Work item: In the data below, which lines hold "over"? Copy every one.
--- Record set ---
When tetragonal FeGa$_{2}$Te$_{4}$ [P$\bar{4}$2m] (-3.6% strain along [001], no Poisson relaxation) is calculated with PBEsol (remark: not the ground state), the magnetic moment per atom is 0.5 Bohr magnetons per atom.
When trigonal MgPd$_{3}$Ag$_{2}$ [P$\bar{3}$m1] is calculated with GAM, the ΔH$_{f}$ is -0.3 eV/atom.
We ran LDA on cubic Sr$_{2}$Sn [Fm$\bar{3}$m] and found that its elastic tensor component C$_{44}$ is 14.65 GPa, its Poisson's ratio (Hill) is 0.258, its longitudinal wave velocity of the polycrystalline aggregate is 3.575 km/s, its polycrystalline transverse sound velocity is 2.041 km/s and its θ$_{D}$ from the mean sound velocity is 198.0 K.
We ran PBEsol on cubic CaPdAg$_{4}$ [F$\bar{4}$3m] (-1% isotropic strain within the (111) plane) and found that its mean density of states in a window of roughly ±0.2 eV centred on E$_{F}$ is 0.261 states/eV per atom, its E(ε) − E(0) is 1.920 meV atom⁻¹ and its average in-plane stress (σ$_{xx}$ + σ$_{yy}$)/2 (tensile > 0) is -1.708 GPa.
We ran PBEsol on orthorhombic BeCd$_{3}$SeTe$_{3}$ [Pmm2] and found that its mean atomic volume is 29 Å³ per atom.
When zinc metaborate [No. 15] is calculated with vdW-DF2, the mean atomic volume is 9 Å³ per atom.
We ran PBEsol on triclinic CsGeTeS$_{2}$ [P1] (remark: doubtful) and found that its m$_{h}$* (harmonic average over directions) is 0.403 m₀.
We ran r2SCAN on monoclinic InBiSb$_{2}$O$_{6}$ [Pc] (remark: doubtful) and found that its m$_{h}$* (harmonic average over directions) is 3.061 m₀.
We ran PBEsol on cubic CoIn$_{4}$ [Pm$\bar{3}$m] (remark: without LO-TO splitting) and found that its ω$_{max}$(Γ) is 289 cm-1.
We ran HSE06 on HfNbCAl [P63mc] (remark: doubtful: it includes the strain energy of another functional's geometry) and found that its ΔH$_{f}$ is -0.7 eV/atom.
We ran BEEF-vdW on tetragonal LaCo$_{2}$B$_{2}$ [I4/mmm] and found that its min. optical phonon freq. at Γ (imag. as negative) is 126.7 cm-1.
When La3AuN3 [P4/mmm, #123] is calculated with r2SCAN+SOC, the ΔH$_{f}$ is -1.3 eV/atom.
We ran rMS-RPBEl on tetragonal TiMg [P4/nmm] and found that its mean atomic volume is 20 Å³ per atom.
We ran HSE06 on monoclinic Zr$_{2}$FeGe [P2$_{1}$/m] (remark: doubtful: it relaxed to a cell whose proportions differ from the given one's by over 8%) and found that its ΔH$_{f}$ is -0.2 eV/atom.
When hexagonal Ta$_{2}$Al [P$\bar{6}$2m] is calculated with r2SCAN, the density ρ is 12.41 g/cc, the avg. NN distance r$_{NN}$ is 2.873 Å, the unit-cell edge length a is 5.078 Å, the c is 4.659 Å and the avg. NN distance at the Ta site (12 neighbors) is 2.909 Å. Measurements on Ta2Al (P42/mnm) find a density of 12.774 g/cm³ (X-ray).
We ran SevenNet-l3i5 (machine-learned potential) on tetragonal CaSc$_{2}$Pd$_{3}$ [P4/mmm] and found that its bulk modulus B is 83 GPa.
We ran N12 on L10 AuCu [P4/mmm] (-2.4% uniaxial strain along [001], other dimensions held) and found that its min. optical phonon freq. at Γ (imag. as negative) is 171.1 cm-1.
We ran TPSS on beta-Sn [I41/amd] (-1.2% uniaxial strain along [100]) and found that its calculated bandgap energy is 0.0 eV. Measurements on unstrained Sn (I41/amd) find a band gap of 0 eV (a metal, no gap).
We ran PBEsol on monoclinic SrAl$_{2}$O$_{4}$ [C2] and found that its min. optical phonon freq. at Γ (imag. as negative) is 65.59 cm-1, its ε$_{∞}$ (isotropic average) is 2.960 and its polarization-averaged long-wavelength refractive index is 1.720. Measurements on SrAl2O4 (P21) find a refractive index of 1.649 (at 589 nm, least principal value).
We ran r2SCAN on TiRu5 [Cmmm] and found that its mean density of states in a window of roughly ±0.2 eV centred on E$_{F}$ is 0.991 states/eV per atom.
We ran PBEsol on tetragonal Zr$_{3}$Sc$_{3}$Ru$_{2}$Pd$_{4}$ [I4/mmm] (+1.6% isotropic strain within the (110) plane) (remark: doubtful) and found that its E(ε) − E(0) is 6.550 meV atom⁻¹.
When monoclinic YNi$_{2}$B$_{2}$ [C2/c] is calculated with PBEsol, the ΔH$_{f}$ is -0.6 eV/atom.
When TiSi2C3 [P3m1] (+0.5% biaxial strain in the (10-10) plane) is calculated with PBEsol, the calculated bandgap energy is 1.2 eV.
When orthorhombic TiTaGaAl [Pmmm] is calculated with MACE-MPA-0 (machine-learned potential), the min. optical phonon freq. at Γ (imag. as negative) is 112.3 cm-1.
We ran r2SCAN on monoclinic Ba$_{2}$Fe$_{2}$Rh$_{2}$BiAs$_{3}$ [C2] and found that its avg. NN distance at the Bi site (4 neighbors) is 2.621 Å.
We ran vdW-DF3-opt2 on RbLiWO4 [I-4] and found that its mean atomic volume is 18 Å³ per atom.
When rhombohedral Ba$_{3}$P$_{2}$Se$_{8}$ [R$\bar{3}$m] is calculated with r2SCAN, the calculated bandgap energy is 0.9 eV.
When Fr2CaTe2 [Ibam] is calculated with HSE06, the calculated bandgap energy is 2.6 eV.
When tetragonal Ba$_{2}$SeH$_{2}$ [I4/mmm] is calculated with PET-OMAD-S (machine-learned potential), the isotropic shear modulus μ (Hill approximation) is 14.28 GPa, the Young's modulus E in the Hill approximation is 37.77 GPa, the elastic tensor component C$_{11}$ is 66.90 GPa, the elastic tensor component C$_{12}$ is 18.15 GPa, the elastic tensor component C$_{13}$ is 26.33 GPa and the elastic tensor component C$_{33}$ is 46.61 GPa.
We ran PET-OMat-S (machine-learned potential) on InGaAsSb [Pmn21] and found that its ΔH$_{f}$ is -0.2 eV/atom.
When monoclinic YNbO$_{4}$ [P2/c] is calculated with EV93, the m$_{h}$* (harmonic average over directions) is 1.904 m₀.
When rhombohedral In$_{3}$GaAlN$_{5}$ [R3m] (-3% isotropic strain within the (10$\bar{1}$0) plane) is calculated with B3LYP, the calculated bandgap energy is 1.7 eV.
---
Task result:
We ran PBEsol on triclinic CsGeTeS$_{2}$ [P1] (remark: doubtful) and found that its m$_{h}$* (harmonic average over directions) is 0.403 m₀.
We ran r2SCAN on monoclinic InBiSb$_{2}$O$_{6}$ [Pc] (remark: doubtful) and found that its m$_{h}$* (harmonic average over directions) is 3.061 m₀.
We ran HSE06 on monoclinic Zr$_{2}$FeGe [P2$_{1}$/m] (remark: doubtful: it relaxed to a cell whose proportions differ from the given one's by over 8%) and found that its ΔH$_{f}$ is -0.2 eV/atom.
When monoclinic YNbO$_{4}$ [P2/c] is calculated with EV93, the m$_{h}$* (harmonic average over directions) is 1.904 m₀.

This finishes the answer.